I have been a consultant for some time, having the privilege of working with many great teams and organizations. With experience in portfolio management, more than a decade ago I was working with a high-performing and empowered team. Challenged with some work in our backlog, we wanted to refactor several objects. Since other teams were relying on our functionality, we had the typical pressure of a delivery deadline. The easy answer was to simply make it work and incur the technical debt. A developer put the answer in terms that stuck with me, “If we don’t do this we are proving our detractors right. They say that Agile design is no design”. In the end, we built a product that was better than the one we’d have if we took the shortcut.
So, what does this have to do with Portfolios?
Let’s say a mid-sized company or business unit has five Agile teams working on a product. We could even go a step further and say that the teams are all capable, accountable, and self-organizing. The teams may be highly efficient, each team producing results as expected.
How do we know that the overall goals of the organization are being met? Even if all five teams produced product enhancements that satisfied their niche, there is no guarantee that the overall goals would still be met. Furthermore, if they employ different technologies, API approaches, and test strategies, it’d be difficult to believe that they could produce a fully working tested product. Having five teams, each doing well, does not mean that we are executing a business strategy. The easy answer is to let the teams be Agile and do their own work. The right answer is to manage both the overall product strategy and product development. If we don’t manage both, we are proving our detractors right when they say that Agile management is no management.
Similar to how teams need to broaden their delivery methods, we too need to consider the overall business unit needs. Some call this Portfolio Management.
Unfortunately, there are more definitions for Portfolio Management than I would care to count. For now, let’s just consider the need to execute a business strategy and coordinate work across several teams. A brief list of considerations at the portfolio level should include infrastructure needs, enterprise architecture, coordinated high-level planning, reporting progress against long-term goals, and resolving cross-team dependencies. This is not the definitive list, what your Portfolio Management addresses should serve the needs of your organization.
Portfolio Management is a lesson in servant leadership.
The classic perception of Portfolio Management has phase gates, design documentation, requirements documents, and review boards. How do we reconcile that model with empowered teams/product owners, emergent architecture, and frequent delivery of working tested software? The answer is applying a servant leadership model.
Portfolio Management should be a service to the business unit. A business unit with a strategic plan wants to understand and measure progress against its goals. Portfolio Management utilizes high-level goals from multiple teams to coordinate and develop a plan to meet the business needs. By coordinating work, businesses can deliver maximum value and create a view that does not exist at the team level.

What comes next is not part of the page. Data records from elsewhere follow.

| compound | functional | remark | electron barrier [eV] |
|---|---|---|---|
| Ca₀.₉Hf₀.₁O₁.₁/InGaAs₂ interface | ML-r2SCAN with hybrid band edges | a learned potential made the glass; this method failed a lab check | 2.3 |
| AlGaO₃/single-layer MoS₂ interface | ML-r2SCAN with hybrid band edges | a learned potential made the glass; this method failed a lab check | 1.0 |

| crystal | space group | case | method | remark | result |
|---|---|---|---|---|---|
| pentatantalum trisilicide/zinc oxide (10-10) stack | - | - | ML-r²SCAN with HSE06 band edges | this method failed a lab check | electron barrier height -0.1 eV |
| Zr4TiC2N3 | C2/m, monoclinic | (0 0 1) surface | ML-r2SCAN | - | surface energy per unit area 2.3 J/m² |
| GaAl2PC4 | Pmn21, orthorhombic | (0 1 0) surface | ML-r²SCAN+rVV10 | - | surface energy per unit area 1.7 J/m² |
| Pbcm PbO(100) on Pm-3m Na3OCl(100) | - | - | ML-r²SCAN+rVV10 with HSE06 band edges | - | ΔE_v (film relative to the substrate) 0.1 eV |
| Hf4Pt6Se5O25 | Cmcm | - | ML-r²SCAN+rVV10 | - | hole effective mass 2.4 m_0 |
| P-62m Pd2Si(11-21) on Pm-3m TiIr3(111) | - | - | ML-r²SCAN+rVV10 | this method failed a lab check | W_sep 4.2 J/m² |
| Ag2PtIn | P4/mmm, tetragonal | - | ML-PBEsol | - | bulk modulus K 137 GPa |
| Sc4Mn3Cr2C3 | Pnma, orthorhombic | - | ML-r2SCAN | - | shear elastic modulus 78 GPa |
| MnIr5Al6 | Cmmm, orthorhombic | - | ML-r2SCAN | - | plasma frequency 3.9 eV |
| Zn6Se5Te | C2/m, monoclinic | (1 0 0) surface | ML-r2SCAN | - | surface energy per unit area 0.2 J/m² |
| Te3CO12 | C2221, orthorhombic | - | ML-r²SCAN+rVV10 | - | predicted energy gap 1.3 eV |
| Rh2TcGe | Cmcm, orthorhombic | (0 1 0) surface | ML-r2SCAN | - | adsorption energy of NH3 calculated with the r²SCAN functional -0.9 eV |
| titanium carbide/silicon(001) stack | - | - | ML-r²SCAN with HSE06 band edges | this method failed a lab check | electron barrier height 0.3 eV |
| Na2AgCl5 | I4mm, tetragonal | - | ML-r²SCAN+rVV10 | - | hole effective mass 1.7 m_0 |
| ordered Hf0.5Zr0.5O2 | C2/m, monoclinic | (0 1 0) surface | ML-r2SCAN | - | ionization energy 6.7 eV |
| 52.7Al2O3-47.3MgO glass (mol%) | - | - | ML-r2SCAN | a learned potential made the glass | static dielectric constant ε_0 9 |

Estimates, from a fitted model

ML-estimated lattice constant a [Angstrom]
SrNi$_{2}$As$_{2}$O$_{8}$ (R$\bar{3}$, no. 148) | 5.15
KSr$_{2}$LaTi$_{4}$O$_{12}$ (I4/mcm, no. 140) | 4.95
Ce$_{0.72}$Eu$_{0.28}$O$_{1.925}$ (cerium europium oxide) (Fm$\bar{3}$m, no. 225) | 5.71
Ca$_{3}$Cu$_{5}$In$_{2}$O$_{11}$ (calcium copper indium oxide) (F$\bar{4}$3m, no. 216) | 6.5
P63/m BSe3O3F15 | 8.4
HSn (P$\bar{3}$m1, no. 164) | 4.18
RbPd$_{2}$S$_{3}$ (rubidium palladium sulfide) (R$\bar{3}$m, no. 166) | 7.1
SbGeO$_{3}$ (R$\bar{3}$, no. 148) | 6.3
Ti$_{3}$CrC$_{2}$ (titanium chromium carbide) (P6$_{3}$/mmc, no. 194) | 3.23
PrSiBO$_{5}$ (P3$_{1}$, no. 144) | 7.3
P63/mmc Tm10Al3Ir | 8.7
Hf$_{0.7}$Zr$_{0.3}$C$_{0.87}$ (hafnium zirconium carbide) (Fm$\bar{3}$m, no. 225) | 4.50
MgCu$_{2}$GeSe$_{3.1}$S$_{0.9}$ (I$\bar{4}$, no. 82) | 5.57
YbZn$_{2}$Te$_{2}$ (ytterbium zinc telluride) (P$\bar{3}$m1, no. 164) | 4.50
R-3m K0.25Li0.75Cu2O3 | 5.26
Mg$_{0.8}$Ni$_{0.2}$Ta$_{2}$O$_{6}$ (magnesium nickel tantalum oxide) (P4$_{2}$/mnm, no. 136) | 4.72
Eu$_{0.4}$Ba$_{0.6}$O (europium barium oxide) (Fm$\bar{3}$m, no. 225) | 5.45
Mn$_{0.3}$Ni$_{0.7}$ZrF$_{6}$ (manganese nickel zirconium fluoride) (Fm$\bar{3}$m, no. 225) | 8.9
Fm-3m InCo2Ir | 5.23
P4/nmm RbMgAs0.85Si0.15 | 4.67
Ta$_{3}$I$_{4}$Cl$_{4}$ (P$\bar{3}$m1, no. 164) | 6.4
intermetallic Ce$_{2}$Ga$_{2}$Cd (P4/mbm, no. 127) | 7.7
VScGe (vanadium scandium germanide) (I4/mmm, no. 139) | 3.81
MnFePdF$_{6}$ (manganese iron palladium fluoride) (P321, no. 150) | 5.91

Portfolio Management should also serve the delivery teams. Successful product delivery teams take a system view, coordinate infrastructure, enterprise architecture, test strategy, and address cross-team constraints. Again, this is a view that individual teams simply do not have. Portfolio Management can help make teams more successful.
Is there a place for Portfolio Management in an Agile world? Yes, Agile Portfolio Management can serve both business and information technology needs. Essentially, Agile Portfolio Management is multiple teams working together to deliver a complex product to execute a business strategy. I would say that anything short of good Portfolio Management may be irresponsible. Let’s not prove our detractors right.